We are into nostalgia these days. Maybe because, in truth, a lot of good TV came out a while ago. Perhaps because the WGA and SAG-AFTRA strikes mean we aren’t getting much new stuff. Or maybe just because we like anniversaries, in general. Either way, today is the 30th anniversary of The X-Files premiere, and it feels like a good time to look back to a show that changed so much …and never quite understood what it had done.
That’s the kicker, really. It’s hard to separate the show from its nonsensical mythology or creator who only ever cared about said nonsensical mythology at the expense of the things in the show that actually worked — and people were invested in. And that’s without even going into how said creator and a lot of the male writers in this show took away its female lead’s agency over and over for the sake of drama, introducing demeaning storylines that they tried to sell as edgy but were only ever insulting.
But thirty years later, and with some separation from even the horrible revival seasons, it’s easier to just focus on the good.
On a show that basically introduced the concept of shipping to the world, one that really became part of the conversation because of two actors with brilliant chemistry — even when they didn’t get along — and two characters who were always more than the stereotype they supposedly represented.
A show that, when it was good, did both absurd comedy and heartbreaking drama to perfection. One that was always better than the sum of its parts, despite the numerous storytelling blunders. One that first showed a lot of us that deep friendship can turn into love, that it’s okay to look for alternative answers and also, that yes, fanfic is sometimes better than what you’re seeing on TV.

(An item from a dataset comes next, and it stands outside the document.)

First-principles data

Zn5SeS4 in I-4m2 / r2SCAN meta-GGA / powder d_eff 9.94 pm/V / maximum SHG coefficient d for parallel pump and harmonic polarizations 13.6 pm/V / Miller δ 0.101 pm/V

If you feel like celebrating today, do yourself a favor, and don’t do it by re-watching the whole show. Choose self-care, and skip any episode that has to do with Samantha Mulder, the Cigarette Smoking Man, or the Syndicate — or just watch the Mulder and Scully moments in those hours. That’s what this show deserves to be remembered for.
Happy 30th anniversary, The X-Files. We will try to remember you for Mulder and Scully, and not for the things Chris Carter, to this day, wants us to care about.